* [What to do]
Lines in which "alone" appears should be pulled from the data below.

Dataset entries
──────────

Relaxed structures: Ge

A uniaxial stress strained pure Ge along [11-20]. Positive strain is tensile. The atoms and the rest of the lattice relaxed, so that the only stress is the imposed one.

Ge (P63/mmc), relaxed in HSE06 (our DFT code):
{"group": "P6_3/mmc", "cell": {"a": 4.012, "c": 13.161}, "sites": [["Ge", "4e", 0, 0, 0.0933], ["Ge", "4f", "1/3", "2/3", 0.1559]]}

Ge (P63/mmc), relaxed in SG4 (VASP):
{"group": "P6_3/mmc", "cell": {"a": 3.995, "c": 13.075}, "sites": [["Ge", "4e", 0, 0, 0.0933], ["Ge", "4f", "1/3", "2/3", 0.1558]]}

Ge (P63/mmc), -0.8% uniaxial strain along [11-20], relaxed in HSE06 (our DFT code):
{"group": "Cmcm", "cell": {"a": 3.98, "b": 6.963, "c": 13.173}, "sites": [["Ge", "8f", 0, 0.0001, 0.5932], ["Ge", "8f", 0, 0.3323, 0.156]]}

Ge (P63/mmc), -0.8% uniaxial strain along [11-20], relaxed in PBEsol (GPAW):
{"group": "Cmcm", "cell": {"a": 3.985, "b": 6.972, "c": 13.178}, "sites": [["Ge", "8f", 0, 0.0002, 0.0931], ["Ge", "8f", 0, 0.3324, 0.156]]}

Ge (P63/mmc), -0.8% uniaxial strain along [11-20], relaxed in r2SCAN (our DFT code):
{"group": "Cmcm", "cell": {"a": 3.972, "b": 6.948, "c": 13.152}, "sites": [["Ge", "8f", 0, 0, 0.5931], ["Ge", "8f", 0, 0.3324, 0.156]]}

Ge (P63/mmc), -0.8% uniaxial strain along [11-20], relaxed in LDA (VASP):
{"group": "Cmcm", "cell": {"a": 3.963, "b": 6.934, "c": 13.102}, "sites": [["Ge", "8f", 0, 0, 0.0931], ["Ge", "8f", 0, 0.3322, 0.156]]}

Ge (P63/mmc), -0.8% uniaxial strain along [11-20], relaxed in SG4 (VASP):
{"group": "Cmcm", "cell": {"a": 3.963, "b": 6.939, "c": 13.087}, "sites": [["Ge", "8f", 0, 0, 0.5932], ["Ge", "8f", 0, 0.3319, 0.1559]]}

Ge (P63/mmc), -0.8% uniaxial strain along [11-20], relaxed in r2SCAN+D3(BJ) (VASP):
{"group": "Cmcm", "cell": {"a": 3.959, "b": 6.925, "c": 13.109}, "sites": [["Ge", "8f", 0, 0.0001, 0.5931], ["Ge", "8f", 0, 0.3323, 0.156]]}

Ge (P63/mmc), -1.6% uniaxial strain along [11-20], relaxed in HSE06 (our DFT code):
{"group": "Cmcm", "cell": {"a": 3.948, "b": 6.976, "c": 13.185}, "sites": [["Ge", "8f", 0, 0.0001, 0.5931], ["Ge", "8f", 0, 0.3313, 0.1561]]}

Ge (P63/mmc), -1.6% uniaxial strain along [11-20], relaxed in PBEsol (GPAW):
{"group": "Cmcm", "cell": {"a": 3.953, "b": 6.984, "c": 13.196}, "sites": [["Ge", "8f", 0, 0.0002, 0.093], ["Ge", "8f", 0, 0.3313, 0.1562]]}

Ge (P63/mmc), -1.6% uniaxial strain along [11-20], relaxed in r2SCAN (our DFT code):
{"group": "Cmcm", "cell": {"a": 3.94, "b": 6.96, "c": 13.163}, "sites": [["Ge", "8f", 0, 0.0001, 0.593], ["Ge", "8f", 0, 0.3313, 0.1561]]}

Ge (P63/mmc), -1.6% uniaxial strain along [11-20], relaxed in LDA (VASP):
{"group": "Cmcm", "cell": {"a": 3.931, "b": 6.948, "c": 13.116}, "sites": [["Ge", "8f", 0, 0.0001, 0.093], ["Ge", "8f", 0, 0.3312, 0.1561]]}

Ge (P63/mmc), -1.6% uniaxial strain along [11-20], relaxed in SG4 (VASP):
{"group": "Cmcm", "cell": {"a": 3.931, "b": 6.955, "c": 13.102}, "sites": [["Ge", "8f", 0, 0.0002, 0.5931], ["Ge", "8f", 0, 0.3307, 0.156]]}

Ge (P63/mmc), -1.6% uniaxial strain along [11-20], relaxed in r2SCAN+D3(BJ) (VASP):
{"group": "Cmcm", "cell": {"a": 3.927, "b": 6.939, "c": 13.121}, "sites": [["Ge", "8f", 0, 0.0001, 0.593], ["Ge", "8f", 0, 0.3312, 0.1562]]}

Ge (P63/mmc), -2.4% uniaxial strain along [11-20], relaxed in HSE06 (our DFT code):
{"group": "Cmcm", "cell": {"a": 3.916, "b": 6.989, "c": 13.197}, "sites": [["Ge", "8f", 0, 0.0001, 0.5929], ["Ge", "8f", 0, 0.3303, 0.1563]]}

Ge (P63/mmc), -2.4% uniaxial strain along [11-20], relaxed in PBEsol (GPAW):
{"group": "Cmcm", "cell": {"a": 3.921, "b": 6.998, "c": 13.211}, "sites": [["Ge", "8f", 0, 0.0002, 0.0928], ["Ge", "8f", 0, 0.3303, 0.1563]]}

Ge (P63/mmc), -2.4% uniaxial strain along [11-20], relaxed in r2SCAN (our DFT code):
{"group": "Cmcm", "cell": {"a": 3.908, "b": 6.973, "c": 13.174}, "sites": [["Ge", "8f", 0, 0.0001, 0.5929], ["Ge", "8f", 0, 0.3303, 0.1563]]}

Ge (P63/mmc), -2.4% uniaxial strain along [11-20], relaxed in LDA (VASP):
{"group": "Cmcm", "cell": {"a": 3.899, "b": 6.962, "c": 13.134}, "sites": [["Ge", "8f", 0, 0.0001, 0.0929], ["Ge", "8f", 0, 0.3302, 0.1563]]}

Ge (P63/mmc), -2.4% uniaxial strain along [11-20], relaxed in SG4 (VASP):
{"group": "Cmcm", "cell": {"a": 3.899, "b": 6.968, "c": 13.112}, "sites": [["Ge", "8f", 0, 0.0001, 0.593], ["Ge", "8f", 0, 0.3298, 0.1562]]}

Ge (P63/mmc), -2.4% uniaxial strain along [11-20], relaxed in r2SCAN+D3(BJ) (VASP):
{"group": "Cmcm", "cell": {"a": 3.895, "b": 6.953, "c": 13.133}, "sites": [["Ge", "8f", 0, 0.0002, 0.5929], ["Ge", "8f", 0, 0.3302, 0.1563]]}

Ge (P63/mmc), -2.4% uniaxial strain along [11-20], other dimensions held, relaxed in HSE06 (our DFT code):
{"group": "Cmcm", "cell": {"a": 3.916, "b": 6.95, "c": 13.162}, "sites": [["Ge", "8f", 0, 0.0001, 0.5929], ["Ge", "8f", 0, 0.3308, 0.1563]]}

Ge (P63/mmc), -2.4% uniaxial strain along [11-20], other dimensions held, relaxed in PBEsol (GPAW):
{"group": "Cmcm", "cell": {"a": 3.921, "b": 6.958, "c": 13.161}, "sites": [["Ge", "8f", 0, 0.0002, 0.0929], ["Ge", "8f", 0, 0.3308, 0.1563]]}

Ge (P63/mmc), -2.4% uniaxial strain along [11-20], other dimensions held, relaxed in r2SCAN (our DFT code):
{"group": "Cmcm", "cell": {"a": 3.908, "b": 6.935, "c": 13.139}, "sites": [["Ge", "8f", 0, 0.0001, 0.5929], ["Ge", "8f", 0, 0.3308, 0.1563]]}

Ge (P63/mmc), -2.4% uniaxial strain along [11-20], other dimensions held, relaxed in LDA (VASP):
{"group": "Cmcm", "cell": {"a": 3.899, "b": 6.919, "c": 13.09}, "sites": [["Ge", "8f", 0, 0.0001, 0.0929], ["Ge", "8f", 0, 0.3307, 0.1563]]}

Ge (P63/mmc), -2.4% uniaxial strain along [11-20], other dimensions held, relaxed in SG4 (VASP):
{"group": "Cmcm", "cell": {"a": 3.899, "b": 6.919, "c": 13.074}, "sites": [["Ge", "8f", 0, 0, 0.5929], ["Ge", "8f", 0, 0.3305, 0.1562]]}

Ge (P63/mmc), -2.4% uniaxial strain along [11-20], other dimensions held, relaxed in r2SCAN+D3(BJ) (VASP):
{"group": "Cmcm", "cell": {"a": 3.895, "b": 6.912, "c": 13.096}, "sites": [["Ge", "8f", 0, 0.0001, 0.5928], ["Ge", "8f", 0, 0.3307, 0.1563]]}

Relaxed structures: I4/mmm In(101) on I4/mcm SrS2(112)

10 cells of In(101) on 2 of SrS2(112), with [1-3-1] along [11-1]; the film is strained by +3.9% and +0.4% in the plane and −3.5% along its normal. The learned potential PET-MAD placed the film on the substrate, for up to three pairs of terminations. DFT then relaxed up to 6 Å on each side of the interface, with the rest of the substrate held and the rest of the film rigid, and the same atoms of each slab alone.

The interface (In50S56Sr28), relaxed in r2SCAN+rVV10:
134
Lattice="5.7617 0 0 0 17.2615 0 0 0 44.8" pbc="T T F"
S 4.644 6.473 6.727
S 4.644 15.104 6.727
S 3.701 1.102 7.45
S 3.706 3.219 7.45
Sr 0.785 4.351 7.544
Sr 0.781 8.599 7.546
S 3.701 9.733 7.45
S 3.706 11.85 7.45
Sr 0.785 12.982 7.544
Sr 0.781 17.229 7.546
S 3.04 6.478 8.092
S 3.04 15.109 8.092
S 1.259 2.158 9.623
S 1.259 10.789 9.623
Sr 3.385 0.006 10.307
Sr 3.382 4.313 10.306
S 0.512 5.419 10.33
S 0.517 7.526 10.33
Sr 3.385 8.637 10.307
Sr 3.382 12.944 10.306
S 0.512 14.05 10.33
S 0.517 16.156 10.33
S 5.45 2.159 11.036
S 5.45 10.79 11.036
S 3.808 6.473 12.484
S 3.808 15.104 12.484
Sr 0.14 0 13.181
S 3.021 1.106 13.181
S 3.021 3.209 13.181
Sr 0.14 4.315 13.181
Sr 0.14 8.631 13.181
S 3.021 9.737 13.181
S 3.021 11.84 13.181
Sr 0.14 12.946 13.181
S 2.234 6.473 13.877
S 2.234 15.104 13.877
S 0.576 2.158 15.344
S 0.576 10.788 15.344
Sr 2.67 0 16.04
Sr 2.67 4.315 16.04
S 5.551 5.422 16.04
S 5.551 7.524 16.04
Sr 2.67 8.631 16.04
Sr 2.67 12.946 16.04
S 5.551 14.053 16.04
S 5.551 16.155 16.04
S 4.763 2.158 16.737
S 4.763 10.788 16.737
S 3.106 6.473 18.203
S 3.106 15.104 18.203
Sr 5.199 0 18.899
S 2.319 1.106 18.899
S 2.319 3.209 18.899
Sr 5.199 4.315 18.899
Sr 5.199 8.631 18.899
S 2.319 9.737 18.899
S 2.319 11.84 18.899
Sr 5.199 12.946 18.899
S 1.531 6.473 19.596
S 1.531 15.104 19.596
S 5.631 2.16 21.069
S 5.631 10.786 21.069
Sr 1.974 4.308 21.752
S 4.861 5.417 21.75
S 4.861 7.529 21.75
Sr 1.974 8.638 21.752
Sr 1.96 12.961 21.751
S 4.835 14.05 21.752
S 4.835 16.158 21.752
Sr 1.96 17.246 21.751
S 4.055 2.133 22.478
S 4.055 10.813 22.479
S 2.438 6.473 23.835
S 2.333 15.103 23.926
S 1.581 1.067 24.548
S 1.582 11.879 24.548
S 1.567 3.163 24.621
Sr 4.503 4.269 24.607
Sr 4.503 8.677 24.607
S 1.567 9.783 24.622
Sr 4.491 13.011 24.626
Sr 4.489 17.197 24.626
S 0.734 6.473 25.087
S 0.717 15.105 25.394
In 1.639 12.996 27.387
In 1.633 17.214 27.386
In 1.691 3.269 27.579
In 1.671 6.476 27.639
In 1.693 9.681 27.58
In 4.568 1.619 27.72
In 4.571 11.34 27.723
In 4.09 15.112 27.703
In 4.545 4.868 28.002
In 4.547 8.09 28.004
In 5.576 13.421 30.185
In 5.576 16.794 30.186
In 2.668 1.217 30.376
In 5.656 2.927 30.42
In 5.659 10.025 30.421
In 2.67 11.731 30.378
In 2.569 15.104 30.392
In 2.637 4.704 30.493
In 5.679 6.475 30.465
In 2.638 8.242 30.493
In 0.661 1.298 33.007
In 3.542 3.025 33.007
In 0.661 4.751 33.007
In 3.542 6.477 33.007
In 0.661 8.203 33.007
In 3.542 9.929 33.007
In 0.661 11.655 33.007
In 3.542 13.381 33.007
In 0.661 15.108 33.007
In 3.542 16.834 33.007
In 4.485 1.274 35.548
In 1.604 3 35.548
In 4.485 4.726 35.548
In 1.604 6.452 35.548
In 4.485 8.178 35.548
In 1.604 9.905 35.548
In 4.485 11.631 35.548
In 1.604 13.357 35.548
In 4.485 15.083 35.548
In 1.604 16.809 35.548
In 2.537 1.272 38.194
In 5.418 2.998 38.194
In 2.537 4.724 38.194
In 5.418 6.45 38.194
In 2.537 8.176 38.194
In 5.418 9.902 38.194
In 2.537 11.628 38.194
In 5.418 13.355 38.194
In 2.537 15.081 38.194
In 5.418 16.807 38.194

The strained slab of I4/mmm In(101) alone (In50), relaxed in r2SCAN+rVV10:
50
Lattice="5.7617 0 0 0 17.2615 0 0 0 24" pbc="T T F"
In 4.589 1.312 6.76
In 1.71 3.038 6.759
In 4.593 4.765 6.761
In 1.712 6.49 6.76
In 4.593 8.216 6.76
In 1.711 9.942 6.758
In 4.59 11.668 6.759
In 1.709 13.396 6.761
In 4.59 15.121 6.763
In 1.709 16.846 6.762
In 2.654 1.299 9.425
In 5.539 3.025 9.425
In 2.662 4.75 9.425
In 5.544 6.478 9.426
In 2.662 8.203 9.425
In 5.54 9.93 9.424
In 2.655 11.654 9.424
In 5.533 13.381 9.425
In 2.651 15.107 9.425
In 5.532 16.835 9.426
In 0.698 1.306 11.995
In 3.578 3.032 11.995
In 0.698 4.758 11.995
In 3.578 6.484 11.995
In 0.698 8.21 11.995
In 3.578 9.937 11.995
In 0.698 11.663 11.995
In 3.578 13.389 11.995
In 0.698 15.115 11.995
In 3.578 16.841 11.995
In 4.521 1.281 14.537
In 1.64 3.007 14.537
In 4.521 4.733 14.537
In 1.64 6.46 14.537
In 4.521 8.186 14.537
In 1.64 9.912 14.537
In 4.521 11.638 14.537
In 1.64 13.364 14.537
In 4.521 15.09 14.537
In 1.64 16.816 14.537
In 2.573 1.279 17.182
In 5.454 3.005 17.182
In 2.573 4.731 17.182
In 5.454 6.457 17.182
In 2.573 8.183 17.182
In 5.454 9.91 17.182
In 2.573 11.636 17.182
In 5.454 13.362 17.182
In 2.573 15.088 17.182
In 5.454 16.814 17.182
Relaxed surfaces of TaTiB4 (P6/mmm)

Miller indices refer to the conventional cell with roughly a = 3.1 Å, c = 6.5 Å. A slab's termination, or an adsorbate's site, needn't be the most stable one. Unless it was free, the lattice is the bulk crystal's, which may come from another functional.

A (10-12) slab (20 B, 5 Ta and 5 Ti atoms), relaxed in r2SCAN:
30
Lattice="3.0599 0 0 0 8.3953 0 0 0 23.8615" pbc="T T F"
B 1.53 3.273 7.503
B 0 7.483 7.545
Ti 1.53 0.832 7.871
B 0 2.628 7.916
Ta 0 5.044 7.906
B 1.53 6.877 7.949
B 0 1.531 9.473
B 1.53 5.799 9.554
Ta 1.53 3.375 9.887
Ti 0 7.572 9.892
B 1.53 0.962 10.167
B 0 5.225 10.222
B 0 4.117 11.625
B 1.53 8.255 11.568
Ta 0 1.704 11.931
Ti 1.53 5.902 11.931
B 0 7.686 12.236
B 1.53 3.548 12.294
B 0 6.578 13.639
B 1.53 2.446 13.694
Ta 1.53 0.033 13.975
Ti 0 4.231 13.97
B 1.53 6.004 14.308
B 0 1.876 14.389
B 0 0.78 15.946
B 1.53 4.926 15.912
Ti 1.53 2.576 15.991
Ta 0 6.759 15.955
B 0 4.32 16.317
B 1.53 0.135 16.359

A (11-24) slab (40 B, 10 Ta and 10 Ti atoms), relaxed in r2SCAN:
60
Lattice="5.2998 0 0 0 8.9356 0 0 0 24.9938" pbc="T T F"
B 0.843 2.565 7.527
B 4.457 2.565 7.527
Ti 0 0.242 7.594
Ta 0 4.739 7.639
B 0.832 7.034 7.563
B 4.468 7.034 7.563
B 1.773 1.416 8.413
B 3.526 1.416 8.413
B 1.779 5.933 8.466
B 3.521 5.933 8.466
Ta 2.65 3.687 8.588
Ti 2.65 8.151 8.588
B 0.888 0.396 9.673
B 4.412 0.396 9.673
B 0.883 4.927 9.747
B 4.417 4.927 9.747
Ta 0 2.653 9.768
Ti 0 7.123 9.766
Ta 2.65 1.6 10.803
B 1.769 3.858 10.84
B 3.531 3.858 10.84
Ti 2.65 6.067 10.807
B 1.768 8.265 10.778
B 3.531 8.265 10.778
Ta 0 0.548 11.948
B 0.882 7.225 11.917
B 4.418 7.225 11.917
B 0.885 2.818 11.983
B 4.415 2.818 11.983
Ti 0 5.014 11.952
Ti 2.65 3.98 13.042
B 1.765 6.176 13.01
B 3.534 6.176 13.01
Ta 2.65 8.446 13.045
B 1.768 1.769 13.077
B 3.532 1.769 13.077
B 0.882 0.729 14.216
B 4.418 0.729 14.216
Ti 0 2.927 14.187
B 0.881 5.136 14.154
B 4.419 5.136 14.154
Ta 0 7.394 14.191
Ti 2.65 1.871 15.228
B 1.767 4.067 15.247
B 3.533 4.067 15.247
Ta 2.65 6.341 15.226
B 1.762 8.598 15.321
B 3.538 8.598 15.321
Ti 0 0.843 16.406
Ta 0 5.307 16.406
B 0.871 3.061 16.528
B 4.429 3.061 16.528
B 0.877 7.578 16.581
B 4.423 7.578 16.581
B 1.818 1.96 17.431
B 3.482 1.96 17.431
Ta 2.65 4.255 17.355
Ti 2.65 8.752 17.4
B 1.807 6.429 17.467
B 3.493 6.429 17.467

A (10-13) slab (56 B, 14 Ta and 14 Ti atoms), relaxed in r2SCAN:
84
Lattice="3.0599 0 0 0 20.5516 0 0 0 26.6534" pbc="T T F"
Ti 0 2.213 7.563
B 0 4.523 7.638
B 1.53 14.851 7.72
B 1.53 3.83 7.902
B 0 14.112 8.102
Ta 1.53 6.186 8.397
Ta 0 16.461 8.37
B 1.53 8.622 8.513
B 0 18.909 8.51
B 0 7.947 8.781
B 1.53 18.238 8.82
B 0 12.677 9.147
Ti 1.53 0.004 9.155
B 1.53 2.403 9.211
Ti 0 10.243 9.168
B 1.53 11.979 9.659
B 0 1.696 9.762
Ta 0 4.138 9.995
Ta 1.53 14.396 10
B 1.53 16.851 10.134
B 0 6.57 10.153
B 1.53 5.875 10.7
B 0 16.155 10.682
Ti 1.53 8.234 10.835
Ti 0 18.513 10.838
B 0 0.331 10.907
B 1.53 10.622 10.876
B 0 9.92 11.449
B 1.53 20.192 11.458
Ta 1.53 2.067 11.634
Ta 0 12.341 11.626
B 1.53 4.5 11.836
B 0 14.777 11.834
B 0 3.81 12.376
B 1.53 14.08 12.365
Ti 0 6.187 12.504
Ti 1.53 16.455 12.479
B 0 8.572 12.611
B 1.53 18.841 12.604
B 0 18.153 13.149
B 1.53 7.885 13.159
Ta 0 0.025 13.327
Ta 1.53 10.301 13.327
B 0 2.449 13.505
B 1.53 12.718 13.495
B 1.53 1.762 14.049
B 0 12.03 14.043
Ti 0 14.415 14.149
Ti 1.53 4.148 14.175
B 1.53 6.523 14.288
B 0 16.793 14.278
B 0 5.826 14.819
B 1.53 16.102 14.818
Ta 0 8.261 15.027
Ta 1.53 18.536 15.02
B 1.53 0.41 15.196
B 0 10.682 15.204
B 0 20.271 15.746
Ti 0 2.09 15.815
B 1.53 9.98 15.777
Ti 1.53 12.369 15.818
B 0 4.447 15.971
B 1.53 14.727 15.953
B 1.53 3.751 16.519
B 0 14.032 16.501
Ta 1.53 6.206 16.654
Ta 0 16.465 16.659
B 0 18.906 16.891
B 1.53 8.624 16.994
B 1.53 18.199 17.443
Ti 1.53 0.046 17.499
B 0 7.925 17.506
Ti 0 10.359 17.485
B 1.53 2.364 17.833
B 0 12.655 17.872
B 0 1.694 18.143
B 1.53 11.981 18.14
Ta 0 4.142 18.284
Ta 1.53 14.417 18.257
B 0 6.491 18.552
B 1.53 16.772 18.752
B 1.53 5.752 18.934
B 0 16.079 19.015
Ti 0 18.389 19.09

A (0001) slab (8 B, 2 Ta and 2 Ti atoms), relaxed in r2SCAN with the first 6 atoms held:
12
Lattice="3.0599 0 0 -1.5299 2.6499 0 0 0 26.3385" pbc="T T F"
Ta 0 0 10.706
B 1.53 0.883 12.378
B 0 1.767 12.378
Ti 0 0 13.961
B 1.53 0.883 15.545
B 0 1.767 15.545
Ti 0 0 7.552
B 1.53 0.883 9.017
B 0 1.767 9.017
Ta 0 0 17.197
B 1.53 0.883 18.842
B 0 1.767 18.842
Relaxed structures from a DFT study of a neutral Al atom on In's site in clean InP(001)-2×4 with mixed dimers

They can include metastable forms and reference structures, such as a clean host or a free molecule. Learned potentials proposed many of the starting structures, and made any amorphous part.

A slab (AlH24In81P82), relaxed in r2SCAN+rVV10 with the first 56 atoms held:
188
Lattice="16.6476 0 0 0 16.6476 0 0 0 27.5" pbc="T T F"
H 0.994 0 6
H 3.168 0 6
H 7.33 0 6
H 9.317 0 6
H 11.492 0 6
H 15.654 0 6
H 3.168 4.162 6
H 5.155 4.162 6
H 7.33 4.162 6
H 11.492 4.162 6
H 13.479 4.162 6
H 15.654 4.162 6
H 0.994 8.324 6
H 3.168 8.324 6
H 7.33 8.324 6
H 9.317 8.324 6
H 11.492 8.324 6
H 15.654 8.324 6
H 3.168 12.486 6
H 5.155 12.486 6
H 7.33 12.486 6
H 11.492 12.486 6
H 13.479 12.486 6
H 15.654 12.486 6
P 2.081 0 6.929
P 6.243 0 6.929
P 10.405 0 6.929
P 14.567 0 6.929
P 2.081 4.162 6.929
P 6.243 4.162 6.929
P 10.405 4.162 6.929
P 14.567 4.162 6.929
P 2.081 8.324 6.929
P 6.243 8.324 6.929
P 10.405 8.324 6.929
P 14.567 8.324 6.929
P 2.081 12.486 6.929
P 6.243 12.486 6.929
P 10.405 12.486 6.929
P 14.567 12.486 6.929
In 2.081 2.081 8.4
In 6.243 2.081 8.4
In 10.405 2.081 8.4
In 14.567 2.081 8.4
In 2.081 6.243 8.4
In 6.243 6.243 8.4
In 10.405 6.243 8.4
In 14.567 6.243 8.4
In 2.081 10.405 8.4
In 6.243 10.405 8.4
In 10.405 10.405 8.4
In 14.567 10.405 8.4
In 2.081 14.567 8.4
In 6.243 14.567 8.4
In 10.405 14.567 8.4
In 14.567 14.567 8.4
P 12.514 2.044 9.873
P 0.027 2.12 9.879
P 4.169 2.06 9.884
P 8.344 2.11 9.866
P 0.021 6.215 9.864
P 8.344 6.214 9.865
P 4.176 6.28 9.874
P 12.512 6.28 9.874
P 0.027 10.411 9.879
P 4.169 10.353 9.884
P 8.344 10.435 9.866
P 12.514 10.371 9.873
P 0.021 14.538 9.866
P 8.344 14.537 9.865
P 4.176 14.603 9.876
P 12.512 14.603 9.874
In 0.048 0.001 11.311
In 8.368 -0.001 11.307
In 4.162 4.178 11.33
In 12.558 4.161 11.305
In 0.067 8.301 11.339
In 8.366 8.323 11.308
In 4.18 12.479 11.306
In 12.556 12.486 11.308
In 4.229 0.006 11.39
In 12.605 0 11.39
In 0.115 4.178 11.376
In 8.415 4.164 11.363
In 4.21 8.308 11.415
In 12.606 8.326 11.389
In 0.097 12.479 11.351
In 8.417 12.488 11.364
P 2.109 0.01 12.828
P 6.319 0.005 12.822
P 10.466 0.005 12.776
P 6.28 4.157 12.755
P 10.503 4.157 12.798
P 14.652 4.164 12.79
P 6.316 8.333 12.822
P 10.466 8.333 12.775
P 2.137 12.469 12.843
P 6.282 12.483 12.756
P 10.502 12.484 12.801
P 14.651 12.492 12.793
P 2.136 4.282 12.915
P 2.11 8.198 12.906
P 14.677 8.321 12.865
P 14.678 16.638 12.865
In 6.25 6.223 14.237
In 10.495 6.248 14.237
In 6.288 14.545 14.244
In 10.493 14.572 14.245
In 2.093 2.119 14.289
In 6.317 2.106 14.261
In 10.463 2.078 14.26
In 14.687 2.106 14.291
Al 2.109 6.235 14.303
In 14.731 6.213 14.308
In 2.094 10.366 14.293
In 6.316 10.432 14.263
In 10.461 10.405 14.263
In 14.686 10.434 14.294
In 14.69 14.536 14.32
In 2.091 14.56 14.315
P 4.089 6.218 15.627
P 8.373 6.223 15.639
P 4.207 2.102 15.692
P 8.391 2.123 15.731
P 12.572 2.098 15.694
P 12.598 6.217 15.701
P 4.207 10.425 15.697
P 8.39 10.448 15.734
P 12.571 10.428 15.697
P 4.206 14.539 15.721
P 8.391 14.546 15.662
P 12.575 14.54 15.724
P 0.199 6.226 15.783
P 0.067 2.091 15.852
P 0.067 10.417 15.855
P 0.069 14.549 15.896
In 4.189 0.011 17.119
In 12.605 0.01 17.124
In 4.165 8.31 17.089
In 8.382 8.294 17.099
In 12.605 8.329 17.11
In 8.39 16.627 17.109
In 12.537 4.148 17.195
In 4.211 4.168 17.173
In 8.391 4.222 17.201
In 4.236 12.466 17.213
In 8.395 12.539 17.219
In 12.532 12.468 17.214
In 0.088 8.31 17.318
In 0.066 0.017 17.365
In 0.095 4.167 17.361
In 0.073 12.462 17.411
P 6.274 8.235 18.503
P 10.49 8.247 18.51
P 6.293 16.579 18.53
P 10.494 16.58 18.527
P 6.318 4.224 18.667
P 10.444 4.221 18.694
P 6.336 12.532 18.706
P 10.444 12.539 18.718
P 2.205 0.06 18.826
P 14.584 0.057 18.835
P 14.586 4.113 18.828
P 2.201 8.373 18.815
P 14.602 8.366 18.797
P 2.213 4.109 18.862
P 2.216 12.423 18.879
P 14.566 12.422 18.867
In 3.239 6.258 19.817
In 13.559 6.253 19.791
In 3.238 14.583 19.813
In 13.547 14.578 19.816
In 6.471 2.027 19.993
In 10.306 2.02 19.999
In 3.461 2.067 19.989
In 13.334 2.078 19.983
In 6.467 10.317 19.995
In 10.304 10.323 19.999
In 3.459 10.369 19.993
In 13.333 10.361 19.983
In 6.053 6.278 20.274
In 10.749 6.288 20.278
In 6.05 14.608 20.289
In 10.734 14.619 20.295
In 8.398 7.439 21.323
In 8.387 15.796 21.331
P 8.386 1.688 21.66
P 8.383 9.974 21.657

──────────

* [Exercise answer]
10 cells of In(101) on 2 of SrS2(112), with [1-3-1] along [11-1]; the film is strained by +3.9% and +0.4% in the plane and −3.5% along its normal. The learned potential PET-MAD placed the film on the substrate, for up to three pairs of terminations. DFT then relaxed up to 6 Å on each side of the interface, with the rest of the substrate held and the rest of the film rigid, and the same atoms of each slab alone.
The strained slab of I4/mmm In(101) alone (In50), relaxed in r2SCAN+rVV10:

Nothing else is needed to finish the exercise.